Sunday 15 November 2015

Terror Suspects Are Frequent Targets of U.S. Drones

The United States launched an airstrike Thursday in Syria that targeted an ISIS terrorist known as "Jihadi John," once again relying on unmanned drones to attack the most notorious militants in the world.

While the use of drones remains highly controversial — rights groups and other countries have expressed concerns over deploying them — it has also proven successful in killing high-ranking terror figures.

Here is a timeline of some of the most notorious terror suspects killed by U.S. drone strikes.

2009
Saad bin Laden, Osama bin Laden's eldest son, was killed in Pakistan. The exact date of the strike is unknown; a 2013 report by Washington think tank New America Foundation said his death was confirmed by documents found in the Abbottabad, Pakistan, compound where Osama bin Laden was killed in 2011.

August 2009
Baitullah Mehsud, the Pakistani Taliban leader, was killed along with his wife in South Waziristan in Pakistan, The Associated Press reported. Mehsud was suspected in dozens of suicide bombings and other attacks, including the assassination of former prime minister Benazir Bhutto in 2007.

An undated photo from 2004 shows Pakistani Taliban chief Baitullah Mehsud speaking as he arrives for a meeting in South Waziristan. A MAJEED / AFP - Getty Images, file



December 2009
Abdullah Said al Libi, leader of Lashkar al Zil — al Qaeda's shadow army — was killed in Pakistan in an attack carried out by five or six drones, according to The Long War Journal, a site that tracks military news. Six al Qaeda operatives and nine Haqqani network fighters were also killed.

2010
A U.S. drone strike killed Qari Hussain Mehsud, a top Taliban leader in Pakistan, sometime in 2010. He ran suicide training camps and planned suicide operations, according to The Long War Journal.

September 2010
Sheikh Mohammad Fateh al Masri, one of al Qaeda's top commanders, was killed in Pakistan's tribal region of North Waziristan. Al Masri was the leader of Qaedat al Jihad fi Khorasan, which is the base of the jihad in the Khorasan (a region encompassing areas of Afghanistan, Pakistan, Uzbekistan, Tajikistan, and Iran).

September 2011
American-born radical recruiter Anwar al-Awlaki was killed in Yemen. Almost a quarter of the terror suspects prosecuted by feds in recent years are still influenced by al-Awlaki, a survey from earlier this year found. Al-Awlaki was born in New Mexico and was killed with three other suspected Al Qaeda leaders.

February 2012
Badar Mansoor, believed to be al Qaeda's most senior leader in Pakistan, was killed in an attack in Miranshah, the main town in North Waziristan. He was the leader of about 200 al Qaeda fighters, according to The Telegraph, and carried a $5 million bounty on his head.

November 2013
Hakimullah Mehsud, chief of the Pakistani Taliban, was killed in Islamabad. Mehsud was tied to a 2009 attack that killed seven Americans at a CIA outpost in Afghanistan.


September 2014
Ahmed Abde Godane, leader of al Shabaab, the al Qaeda branch in Africa, was killed in Somalia. Al Shabaab was the group behind the Kenya mall attack that left 67 people dead in 2013.

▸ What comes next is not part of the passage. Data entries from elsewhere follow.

Relaxed structures: La3Ni2N3P2

One point defect at a time was put into La3Ni2N3P2: N vacancy (next to 6 La); N vacancy (next to 1 P); N interstitial. The perfect cell has 50 atoms. Its lattice was held, and the atoms relaxed.

A neutral N vacancy (next to 6 La) in La3Ni2N3P2 (I4/mmm), 50-atom cell, spin-polarized, relaxed in r2SCAN:
{"group": "I4/m", "cell": {"a": 8.505, "c": 21.4}, "sites": [["La", "2b", 0, 0, 0.5], ["La", "4e", 0, 0, 0.1319], ["La", "8h", 0.1073, 0.3161, 0], ["La", "16i", 0.1005, 0.3006, 0.3742], ["N", "4e", 0, 0, 0.3852], ["N", "8h", 0.0896, 0.3047, 0.5], ["N", "16i", 0.0999, 0.2981, 0.1148], ["Ni", "4d", 0, 0.5, 0.25], ["Ni", "16i", 0.0993, 0.8003, 0.2502], ["P", "4e", 0, 0, 0.3052], ["P", "16i", 0.1006, 0.3006, 0.1952]]}

A neutral N vacancy (next to 6 La) in La3Ni2N3P2 (I4/mmm), 50-atom cell, spin-polarized, relaxed in PBEsol:
{"group": "I4/m", "cell": {"a": 8.423, "c": 21.278}, "sites": [["La", "2b", 0, 0, 0.5], ["La", "4e", 0, 0, 0.1312], ["La", "8h", 0.1068, 0.3149, 0], ["La", "16i", 0.1003, 0.3006, 0.3749], ["N", "4e", 0, 0, 0.3858], ["N", "8h", 0.0901, 0.305, 0.5], ["N", "16i", 0.0998, 0.2978, 0.1142], ["Ni", "4d", 0, 0.5, 0.25], ["Ni", "16i", 0.0994, 0.8003, 0.2502], ["P", "4e", 0, 0, 0.3057], ["P", "16i", 0.1006, 0.3005, 0.1947]]}

A neutral N vacancy (next to 6 La) in La3Ni2N3P2 (I4/mmm), 50-atom cell, spin-polarized, relaxed in r2SCAN+rVV10:
{"group": "I4/m", "cell": {"a": 8.477, "c": 21.356}, "sites": [["La", "2b", 0, 0, 0.5], ["La", "4e", 0, 0, 0.1316], ["La", "8h", 0.1072, 0.3153, 0], ["La", "16i", 0.1005, 0.3006, 0.3744], ["N", "4e", 0, 0, 0.3853], ["N", "8h", 0.0904, 0.3046, 0.5], ["N", "16i", 0.0999, 0.2981, 0.1146], ["Ni", "4d", 0, 0.5, 0.25], ["Ni", "16i", 0.0993, 0.8003, 0.2501], ["P", "4e", 0, 0, 0.3052], ["P", "16i", 0.1006, 0.3006, 0.1952]]}

A neutral N vacancy (next to 1 P) in La3Ni2N3P2 (I4/mmm), 50-atom cell, relaxed in r2SCAN:
{"group": "I4", "cell": {"a": 8.505, "c": 21.4}, "sites": [["La", "2a", 0, 0, 0.2243], ["La", "2a", 0, 0, 0.5958], ["La", "2a", 0, 0, 0.9761], ["La", "8c", 0.1001, 0.3007, 0.4752], ["La", "8c", 0.1027, 0.3064, 0.7247], ["La", "8c", 0.1029, 0.2996, 0.1003], ["N", "2a", 0, 0, 0.1002], ["N", "2a", 0, 0, 0.4851], ["N", "8c", 0.099, 0.2942, 0.6022], ["N", "8c", 0.0998, 0.3004, 0.9848], ["N", "8c", 0.1004, 0.2998, 0.2155], ["Ni", "4b", 0, 0.5, 0.35], ["Ni", "8c", 0.0994, 0.8022, 0.8496], ["Ni", "8c", 0.1003, 0.7984, 0.3502], ["P", "2a", 0, 0, 0.4045], ["P", "2a", 0, 0, 0.788], ["P", "8c", 0.0994, 0.2994, 0.9047], ["P", "8c", 0.1007, 0.2995, 0.2956]]}

A neutral N vacancy (next to 1 P) in La3Ni2N3P2 (I4/mmm), 50-atom cell, relaxed in PBEsol:
{"group": "I4", "cell": {"a": 8.423, "c": 21.278}, "sites": [["La", "2a", 0, 0, 0.2238], ["La", "2a", 0, 0, 0.5964], ["La", "2a", 0, 0, 0.9764], ["La", "8c", 0.1002, 0.3007, 0.4758], ["La", "8c", 0.1024, 0.2996, 0.1002], ["La", "8c", 0.1027, 0.3063, 0.7241], ["N", "2a", 0, 0, 0.1002], ["N", "2a", 0, 0, 0.486], ["N", "8c", 0.099, 0.2945, 0.6022], ["N", "8c", 0.0997, 0.3004, 0.9854], ["N", "8c", 0.1002, 0.2999, 0.2148], ["Ni", "4b", 0, 0.5, 0.3499], ["Ni", "8c", 0.0992, 0.8025, 0.8494], ["Ni", "8c", 0.1001, 0.7988, 0.3503], ["P", "2a", 0, 0, 0.4052], ["P", "2a", 0, 0, 0.7876], ["P", "8c", 0.0993, 0.2993, 0.9051], ["P", "8c", 0.101, 0.2996, 0.2951]]}

A neutral N vacancy (next to 1 P) in La3Ni2N3P2 (I4/mmm), 50-atom cell, relaxed in r2SCAN+rVV10:
{"group": "I4", "cell": {"a": 8.477, "c": 21.356}, "sites": [["La", "2a", 0, 0, 0.2242], ["La", "2a", 0, 0, 0.5962], ["La", "2a", 0, 0, 0.9761], ["La", "8c", 0.1001, 0.3007, 0.4754], ["La", "8c", 0.1025, 0.2996, 0.1003], ["La", "8c", 0.1026, 0.3063, 0.7246], ["N", "2a", 0, 0, 0.1002], ["N", "2a", 0, 0, 0.4854], ["N", "8c", 0.0989, 0.2946, 0.6021], ["N", "8c", 0.0997, 0.3003, 0.9849], ["N", "8c", 0.1004, 0.2998, 0.2154], ["Ni", "4b", 0, 0.5, 0.35], ["Ni", "8c", 0.0993, 0.8023, 0.8495], ["Ni", "8c", 0.1003, 0.7985, 0.3503], ["P", "2a", 0, 0, 0.4047], ["P", "2a", 0, 0, 0.7878], ["P", "8c", 0.0994, 0.2994, 0.9047], ["P", "8c", 0.1008, 0.2995, 0.2956]]}

A neutral N interstitial in La3Ni2N3P2 (I4/mmm), 50-atom cell, relaxed in r2SCAN:
{"group": "C2/m", "cell": {"a": 12.028, "b": 21.4, "c": 8.505, "beta": 135.0}, "sites": [["La", "2b", 0, 0.5, 0], ["La", "4g", 0, 0.1193, 0], ["La", "4i", 0.1017, 0, 0.3997], ["La", "4i", 0.1772, 0.5, 0.7879], ["La", "8j", 0.1026, 0.3753, 0.4018], ["La", "8j", 0.2006, 0.1228, 0.7996], ["N", "4g", 0, 0.384, 0], ["N", "4i", 0.0737, 0, 0.049], ["N", "4i", 0.103, 0.5, 0.3934], ["N", "4i", 0.2044, 0, 0.7902], ["N", "8j", 0.099, 0.1149, 0.3989], ["N", "8j", 0.1947, 0.3835, 0.7964], ["Ni", "4h", 0, 0.249, 0.5], ["Ni", "8j", 0.0999, 0.2495, 0.9006], ["Ni", "8j", 0.2006, 0.2499, 0.3006], ["P", "4g", 0, 0.3044, 0], ["P", "8j", 0.099, 0.1948, 0.398], ["P", "8j", 0.1989, 0.3043, 0.7996]]}

A neutral N interstitial in La3Ni2N3P2 (I4/mmm), 50-atom cell, relaxed in PBEsol:
{"group": "C2/m", "cell": {"a": 11.911, "b": 21.278, "c": 8.423, "beta": 135.0}, "sites": [["La", "2b", 0, 0.5, 0], ["La", "4g", 0, 0.1197, 0], ["La", "4i", 0.1009, 0, 0.3997], ["La", "4i", 0.1759, 0.5, 0.787], ["La", "8j", 0.103, 0.3758, 0.402], ["La", "8j", 0.2006, 0.1226, 0.7998], ["N", "4g", 0, 0.3848, 0], ["N", "4i", 0.0735, 0, 0.049], ["N", "4i", 0.1044, 0.5, 0.3944], ["N", "4i", 0.2041, 0, 0.7903], ["N", "8j", 0.0988, 0.1143, 0.399], ["N", "8j", 0.1953, 0.3843, 0.7966], ["Ni", "4h", 0, 0.2492, 0.5], ["Ni", "8j", 0.1, 0.2496, 0.9007], ["Ni", "8j", 0.2005, 0.2499, 0.3005], ["P", "4g", 0, 0.3049, 0], ["P", "8j", 0.0991, 0.1944, 0.3983], ["P", "8j", 0.1989, 0.3048, 0.7995]]}

A neutral N interstitial in La3Ni2N3P2 (I4/mmm), 50-atom cell, relaxed in r2SCAN+rVV10:
{"group": "C2/m", "cell": {"a": 11.988, "b": 21.356, "c": 8.477, "beta": 135.0}, "sites": [["La", "2b", 0, 0.5, 0], ["La", "4g", 0, 0.1194, 0], ["La", "4i", 0.1009, 0, 0.3986], ["La", "4i", 0.1766, 0.5, 0.7875], ["La", "8j", 0.1028, 0.3755, 0.402], ["La", "8j", 0.2005, 0.1228, 0.7997], ["N", "4g", 0, 0.3842, 0], ["N", "4i", 0.0739, 0, 0.0492], ["N", "4i", 0.1038, 0.5, 0.3942], ["N", "4i", 0.2042, 0, 0.7905], ["N", "8j", 0.0989, 0.1148, 0.3989], ["N", "8j", 0.1949, 0.3836, 0.7964], ["Ni", "4h", 0, 0.2491, 0.5], ["Ni", "8j", 0.0999, 0.2495, 0.9007], ["Ni", "8j", 0.2006, 0.25, 0.3006], ["P", "4g", 0, 0.3045, 0], ["P", "8j", 0.099, 0.1948, 0.398], ["P", "8j", 0.199, 0.3044, 0.7996]]}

Pakistani Taliban chief Hakimullah Mehsud arrives to meet with media in Sararogha of Pakistani tribal area of South Waziristan along the Afghanistan border on Oct. 4. 2009. Ishtiaq Mehsud / AP File



March 2015
Adan Garar, the mastermind behind the Kenya mall attack, was killed in a Somalia drone strike.

July 2015
Muhsin al-Fadhli, a senior member of the al Qaeda offshoot Khorasan Group, was killed in a drone strike in Syria. He previously served as head of the al Qaeda network in Iran, and was the subject of a $7 million reward for information leading to his capture or death, reported The Telegraph.

October 2015
Sanafi al-Nasr, a Saudi citizen who was the highest-ranking member of the Khorasan Group, was killed in Syria. About two dozen veteran al Qaeda operatives comprise the Khorasan Group, according to the New York Times.